Attorneys for Aaron Huntsman and William Lee Jones filed a motion with Florida's Third District Court of Appeal to lift an automatic stay that kicked in when they won their circuit court victory on July 17, defeating Florida Attorney General Pam Bondi. The appeals court acknowledged receiving the case on Wednesday afternoon.
“We certainly believe this stay should be lifted,” said Bernadette Restivo, who represents Huntsman and Jones with law partner Elena Vigil-Fariñas. “Every day this same-sex marriage ban is in place, our clients and other couples like them throughout the state of Florida are irrevocably harmed and discriminated against by this unconstitutional ban.”
“We will not let the opposition dictate the pace of this case,” Restivo added.
This was the men’s second attempt at lifting the stay.
On Monday, Monroe County Chief Circuit Judge Luis Garcia, who last week ruled in the men's favor and declared Florida's 2008 gay marriage ban unconstitutional, denied their first request.
In both the motion filed Monday to Garcia and the second Wednesday to the appeals court, Restivo wrote: “The Plaintiffs and other same-sex couples who wish to marry are suffering serious, irreparable harms every day [Florida’s Marriage Protection Act] remains in effect."
“Based on decisions of the United States Supreme Court and other courts to stay proceedings in similar challenges, this court DENIES the Emergency Motion,” Garcia wrote Monday afternoon. “The automatic stay, currently in place, shall remain in place until completion of appellate proceedings or until further order of this Court.”
After Garcia's July 17 ruling, Bondi swiftly announced she would appeal to the Third District Court of Appeal. Her office also issued a statement saying that “with many similar cases pending throughout the entire country, finality on this constitutional issue must come from the U.S. Supreme Court.”
By filing a notice of appeal, Bondi triggered the automatic stay in the case, meaning that Garcia’s ruling is put on hold. If Garcia had lifted the stay, Bondi would have needed to ask the appeals court to reinstate it.
Garcia’s original decision that the men should be allowed to marry applies only to Monroe County, because it was filed in front of a state judge who has jurisdiction only in the county where he sits. Miami-Dade County Circuit Judge Sarah Zabel has yet to rule in a similar case.
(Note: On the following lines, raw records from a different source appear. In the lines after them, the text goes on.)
Machine-learning estimates, not calculations

surrogate r2SCAN gives Pd in interstitial configuration carrying total charge +1 in SnO2 (rutile) a kinetic barrier to long-range diffusion of 0.32 eV.

ML-estimated r2SCAN gives C migration by the vacancy mechanism in AlAs [F-43m] (zinc-blende, on As's site, paired with a vacancy of As, charge +2) a kinetic barrier to long-range diffusion of 2.37 eV.

ML-estimated HSE06 gives Cu atom at an interstitial site in charge state -1 in Y2O3 (bixbyite) a long-range migration barrier of 1.19 eV.

ML-estimated r2SCAN predicts that the interstitial Mn atom in the +2 charge state in Si (diamond-cubic) has a migration enthalpy of 0.84 eV.

ML-predicted r2SCAN gives Ba(i) in the +2 charge state in La2O3 (hexagonal) a migration barrier of 1.33 eV.

ML-r2SCAN predicts that N-site Ti with an adjacent N vacancy in TaN [P-6m2] (WC-type) has a migration barrier of 4.96 eV.

ML-predicted HSE06 predicts that phosphorus migration by the interstitial mechanism in HfZrO4 [Pc] (ordered ferroelectric, charge +1) has a rate-limiting migration barrier of 1.16 eV.

ML-estimated HSE06 gives Pt migration by the interstitial mechanism in CdTe [F-43m] (zinc-blende, charge 0) an activation energy for migration of 0.6 eV.

estimated r2SCAN predicts that the interstitial N atom carrying total charge -1 in Ga2O3 [C2/m] (β-phase) has a migration barrier of 1.16 eV.

surrogate r2SCAN predicts that the +3 state of W atom at an interstitial site in In0.5Ga0.5As, with In and Ga in alternate (001) planes (the real alloy is mostly random) has a hopping barrier for long-range diffusion of 1.3 eV.

estimated r2SCAN predicts that Re migration by the interstitial mechanism in GaP [F-43m] (zinc-blende, charge +1) has an activation energy for migration of 1.34 eV.

surrogate r2SCAN gives fluorine migration by the vacancy mechanism in GaAs [F-43m] (zinc-blende, on As's site, paired with a vacancy of As, charge -1) a migration barrier of 2.48 eV.

ML-r2SCAN predicts that F on O moving with a neighbouring V_O carrying total charge +1 in SrTiO3 (tetragonal) has a hopping barrier for long-range diffusion of 1.9 eV.

ML-HSE06 gives Se-site As with an adjacent Se vacancy with charge +1 in ZnSe (zinc-blende) a hopping barrier for long-range diffusion of 1.82 eV.

ML-estimated r2SCAN predicts that Al atom at an interstitial site [+1] in In2O3 (bixbyite) has a migration barrier of 1.31 eV.

estimated HSE06 gives I atom at an interstitial site carrying total charge +1 in YF3 (orthorhombic) a migration barrier of 1.01 eV.

ML-estimated r2SCAN predicts that Ge interstitial carrying total charge +4 in BAs (zinc-blende) has a migration enthalpy of 2.66 eV.

ML-estimated r2SCAN gives Ta migration by the interstitial mechanism in InGaZnO4 [P2/m] (ordered crystalline, charge +2) an energy barrier for diffusion (excluding formation) of 1.1 eV.

ML-estimated r2SCAN gives the -2 state of interstitial S in InP [F-43m] (zinc-blende) a kinetic barrier to long-range diffusion of 1.08 eV.

estimated r2SCAN predicts that Pd(i)^0 in bixbyite Sc2O3 has a migration enthalpy of 0.87 eV.

surrogate r2SCAN predicts that the Y_Zn–V_Zn complex, q = -1 in ZnO (wurtzite) has an activation energy for migration of 1.33 eV.

ML-estimated HSE06 predicts that C on the O site paired with a O vacancy with charge -2 in ZrSiO4 [I41/amd] (zircon-type) has a rate-limiting migration barrier of 4 eV.

estimated r2SCAN gives Zr_Si + V_Si complex in C54 TiSi2 a migration barrier of 1.6 eV.

ML-r2SCAN gives W interstitial [+1] in Cu2O [Pn-3m] (cuprite) a hopping barrier for long-range diffusion of 0.95 eV.

ML-estimated r2SCAN predicts that carbon hopping via vacancies in Si3N4 [P63/m] (β-phase, on N's site, paired with a vacancy of N, charge 0) has a hopping barrier for long-range diffusion of 5.04 eV.

ML-predicted r2SCAN gives Na_C bound to a nearest-neighbour C vacancy in rock-salt TaC a migration enthalpy of 4.11 eV.

estimated HSE06 predicts that Br_int with charge +3 in TiO2 (anatase) has a long-range migration barrier of 1.39 eV.

ML-r2SCAN predicts that the interstitial Lu atom carrying total charge +3 in HfO2 (polar orthorhombic) has a migration barrier of 2.47 eV.

ML-estimated r2SCAN predicts that I migration by the interstitial mechanism in Ge [Fd-3m] (diamond-cubic, charge -1) has a rate-limiting migration barrier of 1.24 eV.

surrogate HSE06 gives interstitially diffusing W in charge state +1 in zinc-blende GaSb a rate-limiting migration barrier of 1.22 eV.

surrogate r2SCAN predicts that Ca substituting Ta and migrating via a Ta vacancy in Ta (bcc) has a migration energy of 1.12 eV.

surrogate r2SCAN predicts that Co migration by the interstitial mechanism in GeO2 [P3121] (α-quartz, charge +3) has a migration enthalpy of 0.62 eV.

Estimated by a model fitted to DFT

ML-r2SCAN+rVV10 run on R-3m Ba2PCl (0001)/Pnma BaCu2S2 (001) interface finished: work per unit area to separate the interface into two free surfaces = 0.6 J/m²
ML-r2SCAN+rVV10 run on Fm-3m MgS(100) on Fm-3m LiF(100) finished: work per unit area to separate the interface into two free surfaces = 0.4 J/m²
ML-r2SCAN+rVV10 run on C2/c V2Se9(110) on R-3m LaCuO2(01-12) finished: work per unit area to separate the interface into two free surfaces = 0.5 J/m²
ML-r2SCAN+rVV10 run on Pnma Ir3Si4 (100)/I4/m Nb5Te4 (110) interface finished: work per unit area to separate the interface into two free surfaces = 1.4 J/m²
ML-r2SCAN+rVV10 run on Pbca ZnAs (010)/P-43m Cu3VSe4 (110) interface finished: work per unit area to separate the interface into two free surfaces = 0.9 J/m²
ML-r2SCAN+rVV10 run on Pnma SrV2O6 (100)/P2_1/c NdCuS2 (001) interface finished: work per unit area to separate the interface into two free surfaces = 0.7 J/m²
ML-r2SCAN+rVV10 run on P-3m1 Sb2Te (0001)/I-42d AgInSe2 (101) interface (remark: this method failed a lab check: work of separation) finished: work per unit area to separate the interface into two free surfaces = 0.3 J/m²
ML-r2SCAN+rVV10 run on Pm-3n V3Sn (110)/P6/mmm TiB2 (10-11) interface finished: work per unit area to separate the interface into two free surfaces = 5.1 J/m²
ML-r2SCAN+rVV10 run on Fm-3m Co2MnSi (110)/I4/m Hf5Te4 (100) interface finished: work per unit area to separate the interface into two free surfaces = 1.5 J/m²
ML-r2SCAN+rVV10 run on P2_1/c TaON (100)/R-3c NdAlO3 (11-20) interface finished: work per unit area to separate the interface into two free surfaces = 1.8 J/m²
ML-r2SCAN+rVV10 run on Ti-terminated TiB2 (0001) covered by Li (110) (remark: this method has passed no lab check, and failed one on pairs that react) finished: reversible work per unit area to separate the interface into two free surfaces = 2.2 J/m²
ML-r2SCAN+rVV10 run on P6_3/mmc MoSe2 (0001)/Fm-3m K2Te (111) interface finished: work per unit area to separate the interface into two free surfaces = 0.3 J/m²
ML-r2SCAN+rVV10 run on Fm-3m Au (100)/I-42d CdSnP2 (110) interface (remark: this method failed a lab check: work of separation) finished: work per unit area to separate the interface into two free surfaces = 1.6 J/m²
ML-r2SCAN+rVV10 run on Pm-3m ZrIr3 (100)/P-43m Cu3VSe4 (100) interface (remark: this method failed a lab check: work of separation) finished: work per unit area to separate the interface into two free surfaces = 2.2 J/m²
ML-r2SCAN+rVV10 run on Pm-3n V3Si (110)/C2/m Nb2Se (001) interface finished: work per unit area to separate the interface into two free surfaces = 2.9 J/m²
ML-r2SCAN+rVV10 run on Fddd RuAl2(111) on Fm-3m HoN(100) finished: work per unit area to separate the interface into two free surfaces = 2 J/m²
ML-r2SCAN+rVV10 run on I4/m Zr5Te4 (110)/P6_3/mmc Hf (10-11) interface finished: work per unit area to separate the interface into two free surfaces = 2 J/m²
ML-r2SCAN+rVV10 run on Fm-3m ThN (100)/I4/mcm Mo5Ge3 (110) interface finished: work per unit area to separate the interface into two free surfaces = 2.5 J/m²
ML-r2SCAN+rVV10 run on Fd-3m Fe3O4 (111)/Pm-3m ScAl3 (111) interface finished: work per unit area to separate the interface into two free surfaces = 2.6 J/m²
ML-r2SCAN+rVV10 run on P-42_1m AgYTe2 (001)/I-43d Sc4C3 (100) interface finished: work per unit area to separate the interface into two free surfaces = 1.7 J/m²
ML-r2SCAN+rVV10 run on Fd-3m NdMg2 (100)/I-4 Ni3P (110) interface finished: work per unit area to separate the interface into two free surfaces = 2.7 J/m²
ML-r2SCAN+rVV10 run on Pbam Ti9Se2 (010)/P-3m1 Nd2O2Se (01-11) interface (remark: this method failed a lab check: work of separation) finished: work per unit area to separate the interface into two free surfaces = 1.3 J/m²
ML-r2SCAN+rVV10 run on Pm-3m MgAg (100)/Fm-3m Cu (110) interface finished: work per unit area to separate the interface into two free surfaces = 2.3 J/m²
ML-r2SCAN+rVV10 run on Cmc21 Al4CO4(110) on Fm-3m CdF2(111) finished: work per unit area to separate the interface into two free surfaces = 1.4 J/m²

Huntsman and Jones, who met at a gay pride celebration and have been a couple for 11 years, sued Monroe County Clerk Amy Heavilin in April for a marriage license, saying Florida’s ban violates the U.S. Constitution’s equal protection clause.
The Monroe case mirrors the suit in Miami-Dade, in which six same-sex couples and LGBT advocacy group Equality Florida Institute sued County Clerk Harvey Ruvin for the right to marry. In both cases, Florida Assistant Attorney General Adam Tanenbaum argued that the judges should not dismiss Florida’s constitutional gay marriage ban, which passed in 2008 with the support of 62 percent of voters. The state, citing a 1972 U.S. Supreme Court ruling, contended that the definition of marriage belongs exclusively to the state and is exempt from federal scrutiny.
Nineteen states and Washington, D.C., have legalized same-sex marriages. Since a U.S. Supreme Court ruling last year that ordered the federal government to recognize those marriages, more than 20 cases have been won by gay-marriage advocates across America.